We've condensed all the information from our interviews into concise statements, now we need to organize them and start exploring how to communicate our findings for designers to get the most out of it. We'll start by exploring how our findings (theme statements) relate to each other by grouping similar themes together, then start to 'model' or sketch visual representations of the findings to illustrate how the groups are related to each other.
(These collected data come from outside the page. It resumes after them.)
film of monoclinic Pt₃Si(110) on monoclinic Ni₃Sn₄(100) / r2SCAN+rVV10 / work per unit area to separate the interface into two free surfaces: 2.96 J m-2 / shortest nearest-neighbour distance across the interface: 2.21 Å / work function of Pt₃Si minus that of Ni₃Sn₄: 1.07 eV
Os(0001)/Mo-ended Mo₃Si(110) (A15 type) / r2SCAN+rVV10 / reversible work per unit area to separate the interface into two free surfaces: 5.12 J m-2 / work of adhesion (capped at twice the metal surface energy): 5.12 J m-2 / Young's contact angle: 66 ° / metal–substrate distance: 1.82 Å
film of fcc Pd(111) on orthorhombic TiGe₂(111) / r2SCAN+rVV10 / work per unit area to separate the interface into two free surfaces: 3.57 J m-2 / shortest nearest-neighbour distance across the interface: 2.28 Å / work function of Pd minus that of TiGe₂: 0.79 eV
film of cubic SrF₂(111) on orthorhombic Ag₂BaSnS₄(010) / r2SCAN+rVV10 / work per unit area to separate the interface into two free surfaces: 0.32 J m-2 / shortest nearest-neighbour distance across the interface: 2.74 Å / interface dipole: -0.55 eV
CuAu(101)/RuSi(110) (caesium chloride type) / r2SCAN+rVV10 / reversible work per unit area to separate the interface into two free surfaces: 2.70 J m-2 / work of adhesion (capped at twice the metal surface energy): 2.70 J m-2 / metal–substrate distance: 2.19 Å
film of tetragonal Zr₉S₂(110) on perovskite KTaO₃(110) / r2SCAN+rVV10 (remark: this method failed a lab check: work of separation) / work per unit area to separate the interface into two free surfaces: 2.21 J m-2
film of rhombohedral Bi₃Se₄(0001) on orthorhombic NiSi(111) / r2SCAN+rVV10 / work per unit area to separate the interface into two free surfaces: 1.48 J m-2 / shortest nearest-neighbour distance across the interface: 2.29 Å / work function of Bi₃Se₄ minus that of NiSi: 0.16 eV
film of hexagonal HfB₂(0001) on α-Al(111) / r2SCAN+rVV10 / work per unit area to separate the interface into two free surfaces: 3.63 J m-2 / shortest nearest-neighbour distance across the interface: 2.72 Å / work function of HfB₂ minus that of Al: 0.73 eV
film of cubic BaSnO₃(100) on rock-salt LiF(100) / r2SCAN+rVV10 / work per unit area to separate the interface into two free surfaces: 1.22 J m-2 / shortest nearest-neighbour distance across the interface: 2.15 Å / interface dipole: 0.30 eV
Fm-3m Ag(111) on Pm-3m ThRh3(111) / r2SCAN+rVV10 / work per unit area to separate the interface into two free surfaces: 2.80 J m-2 / shortest nearest-neighbour distance across the interface: 2.82 Å / work function of Ag minus that of ThRh₃: 0.53 eV
film of tetragonal TiAl(110) on tetragonal Pb₂ZrTiO₆(110) [perovskite (100)] / r2SCAN+rVV10 (remark: this method failed a lab check: work of separation) / work per unit area to separate the interface into two free surfaces: 2.08 J m-2
film of SnSe(100) (Pnma) on cubic BN(110) / r2SCAN+rVV10 / work per unit area to separate the interface into two free surfaces: 0.37 J m-2 / shortest nearest-neighbour distance across the interface: 3.10 Å / interface dipole: -0.13 eV
film of cubic InP(110) on tetragonal CuGaTe₂(110) / r2SCAN+rVV10 / reversible work per unit area to separate the interface into two free surfaces: 1.32 J m-2 / smallest atom-to-atom distance between the two slabs: 2.22 Å / interface dipole: -0.01 eV
Ta(110) on C-ended Ti3AlC(111) (antiperovskite structure) / r2SCAN+rVV10 / reversible work per unit area to separate the interface into two free surfaces: 5.41 J m-2 / work of adhesion (capped at twice the metal surface energy): 5.41 J m-2 / Young's contact angle: 27 ° / metal–substrate distance: 1.23 Å
Pnma Ca2SiO4(100) on Pmn21 Cu2MgSiSe4(110) / r2SCAN+rVV10 / work per unit area to separate the interface into two free surfaces: 0.97 J m-2 / shortest nearest-neighbour distance across the interface: 2.11 Å / interface dipole: -2.87 eV
film of tetragonal Y₂BiO₂(001) on monoclinic HfSe₃(001) / r2SCAN+rVV10 (remark: this method failed a lab check: work of separation) / work per unit area to separate the interface into two free surfaces: 2.44 J m-2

- Due Today: Identify patterns and write theme statements // Due: 10/24
- Digitize affinity analysis activity: Download Homework Instructions // Due: 10/31
The data is organized, but there's a hell of a lot of it! Now we're going to start separating what's important from what isn't so we can prioritize it in a way that will allow us to focus on the things that are important to know when it's time to make design decisions. In other words, we are going to look at the organized data, use a method to determine what's important and summarize the ideas that say the same thing so that we have 30 summarized ideas instead of 600 redundant data points.
- W6 Lecture Presentation
- In Class Activity: Theming code worksheet (download) Theming answer sheet
- In Class Activity: Writing themes worksheet (download) Writing themes answer sheet
- Due Today: Code Notes: Download Homework Instructions // Due 10/17
- Finish identifying patterns and writing theme statements // Due: 10/24
We've collected all the data from the interviews, cleaned and digitized it. Now it's time to start the process of breaking it down into little bits and organizing it so that we can start making sense of it. In class we'll go over how to organize the data in a way that will allow us to start seeing the bigger picture when we move on to synthesis (the next step) next week.
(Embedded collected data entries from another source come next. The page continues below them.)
DFT results

1. ZnInGaS4 (I-4): HSE06 hybrid DFT calculated min. direct gap 3.02 eV, calculated band gap including spin-orbit coupling 2.99 eV
2. Ti4SiN2 (Cmcm): r2SCAN meta-GGA bulk modulus B$_{0}$ 206 GPa
3. tetragonal Re3TcGa2Al2Si4 (P4mm): r2SCAN meta-GGA ρ 9.87 g/cc, energy above the convex hull of competing phases -5 meV per atom, cohesive energy 5.51 eV per atom
4. SrZnO2 (Pnma): HSEsol calculated min. direct gap 3.92 eV, ρ 5.75 g/cc, energy above the convex hull of competing phases -10 meV per atom; vs experiment: SrZnO2 (Pnma): band gap 3.95 eV (nanostructure, optical absorption edge)
5. LiAlO$_{2}$ (lithium aluminate) (I4$_{1}$/amd): r2SCAN meta-GGA bulk modulus B$_{0}$ 171 GPa
6. Ta$_{4}$Si$_{3}$N$_{8}$ (P6$_{3}$/mmc): r2SCAN meta-GGA ρ 10.70 g/cc, energy above the convex hull of competing phases 455 meV per atom, cohesive energy 6.48 eV per atom
7. ZrIr (Cmcm), (131) surface: r2SCAN meta-GGA surface energy per unit area 1.81 J/m^2
8. K2CaZrTe4 (P2/m): r2SCAN+rVV10 formation energy from the elements -1.39 eV per atom
9. Ta$_{7}$Nb$_{6}$Te$_{26}$ (Ama2): r2SCAN+rVV10 volume 28.8 A^3/atom
10. Mg3CdB16 (Pm): HSE06 hybrid DFT calculated min. direct gap 0.84 eV, calculated band gap including spin-orbit coupling 0.46 eV
11. Gd2Si2O7 (C2/m), interstitial He: r2SCAN meta-GGA (remark: in a cell of 11 atoms) binding energy for single-He insertion -0.56 eV, volume occupied by a single inserted He atom 2.4 Å^3
12. YB$_{3}$O$_{6}$ (yttrium metaborate) (C2/c), (010)-oriented surface: r2SCAN+rVV10 surface energy per unit area 0.83 J/m^2
13. Ti$_{2}$VSi$_{2}$ (P4/mbm): DFT (PBEsol) magnetic moment 0.00 μ_B/atom
14. TiF4 (I41/a), (111) surface: r2SCAN+U+rVV10 surface energy per unit area 0.33 J/m^2
15. (0001) Ti$_{3}$PtAu$_{2}$BN$_{2}$ surface (P-3m1): r2SCAN meta-GGA F adsorption energy (r2SCAN) 0.76 eV
16. Cs2SiSe4 (C2/m): HSEsol magnetic moment 0.00 μ_B/atom
17. ZnMo$_{2}$O$_{4}$ (Fd-3m): r2SCAN+U elongation of the Wulff shape 1, ECS flatness 1, average surface energy of the equilibrium crystal shape 1.69 J/m^2, energy of formation of a 5 nm nanocrystal -1.723 eV per atom, sphericity of the Wulff shape 0.97
18. MgAl$_{2}$O$_{4}$ (magnesium aluminate) (R3m), N-for-O substitution (N$_{\mathrm{O}}$): r2SCAN, against HSE06's band edges position of the defect's donor level below E$_{CBM}$ 3.88 eV, acceptor level position above E$_{v}$ 2.85 eV, N defect level depth (deepest level) 2.42 eV
19. FrLi$_{3}$Al$_{8}$Sb$_{4}$Te$_{8}$ (I-4m2): G₀W₀@r2SCAN bandgap calculated with G0W0 2.42 eV
20. Mn$_{12}$Tl$_{3}$Al$_{14}$ (P4/mmm): r2SCAN meta-GGA maximum on-site magnetic moment 3.16 Bohr magnetons, saturation magnetization 0.00 T, unsigned degree of spin polarisation at E$_{F}$ 0.00 %, energy of the lowest non-ferromagnetic order relative to the ferromagnetic state -37 meV per magnetic atom
21. Cu$_{2}$Mo$_{4}$O$_{13}$ (P-1), no spin: r2SCAN meta-GGA ρ 4.51 g/cc, cohesive energy 5.35 eV per atom
22. HfN$_{2}$ (hafnium dinitride) (I4/mcm): r2SCAN meta-GGA volume 9.7 A^3/atom
23. NiAs-type magnesium selenide: r2SCAN+rVV10 volume 20.4 A^3/atom
24. AgScHfSe$_{4}$ (P4$_{1}$22): HSE06 hybrid DFT magnetic moment 0.00 μ_B/atom
25. Ag$_{2}$Hg$_{2}$SiTeSe$_{2}$S$_{2}$ (C2): r2SCAN meta-GGA calculated bandgap 0.65 eV
26. Zn$_{4}$Ti$_{3}$Ge$_{3}$O$_{16}$ (R32): r2SCAN meta-GGA magnetic moment 0.00 μ_B/atom
27. Ba5In3HfTa3O18 (P-1), neutral In vacancy: r2SCAN meta-GGA ΔM$_{tot}$ per vacancy 1 Bohr magnetons
28. CsGaTe2 (I-42d): r2SCAN+rVV10 volume 38.6 A^3/atom; vs experiment: CsGaTe2 (C2/c): volume 38.40 Å³/atom (diffraction)
29. ScIn$_{2}$GaN$_{4}$ (Pmn2$_{1}$): G0W0 with spin-orbit coupling calculated bandgap 2.68 eV
30. ScThO3 (Pnma): r2SCAN+rVV10 magnetic moment 0.19 μ_B/atom
31. (111) MgFeRh$_{2}$ surface (Fm-3m): r2SCAN meta-GGA surface energy per unit area 2.26 J/m^2
32. KNaBi$_{2}$Se$_{4}$ (P2/m): r2SCAN+rVV10 hydrogenic donor ionization energy E$_{D}$ 3.9 meV, effective donor Bohr radius a$_{D}$ 53.6 Å, total (electronic + ionic) dielectric constant ε$_{0}$ for screening of a point charge 36.3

Side note... Out of all the steps in the research process, analysis is the most logical and probably most foreign to most designers (and design education curriculum). However if you stick to some basic principals it can be a straightforward process and will set you apart from all the other design students out there.
- Due Today: All interviews (3) finished with notes and audio cleaned and uploaded (will have time in class to clean/upload).
- Code Notes: Download Homework Instructions // Due 10/17
Asking the right questions and collecting good information from interviews is one of, if not the most difficult, yet important part of the research process. For this class period we'll have a discussion (no lecture) on how things went with interviews the past week, answer any questions you may have and give you feedback on how to improve so that your next interview(s) are even better.
We'll also go over how to take the data you collected from your interview(s) and organize it in a way that cleans it up and gets it ready to analyze.
- Due Today: Conduct interviews // Due: 10/3 (1 interview), 10/10 (remaining 2)
- Finish conducting interviews (remaining 2) // Due: 10/10
- Enter cleaned data // Due: 10/10
We've identified what questions our research will answer, we've created a plan (methodology) to collect/uncover those answers, now it's time to go out there and put our plan into action. We'll go over how to conduct interviews (note taking, moderating) and how to ensure the information we are collecting is good quality and most importantly will result in the answers to our key questions!
- W3 Lecture Presentation
- Nutritional Supplement Discussion Guide
- Vehicle Discussion Guide
- Note Taking Guide (Both Topics)
Methodology development is about taking the key questions of your research and figuring out how you are going to answer them. There are many different methods you can use to answer any given question, the trick is to figure out what are the most efficient, effective ways of getting to those answers.
Introduction to design research with an overview of what we will be doing this semester. We'll briefly touch on the first phase of the design research process establishing key questions and research goals.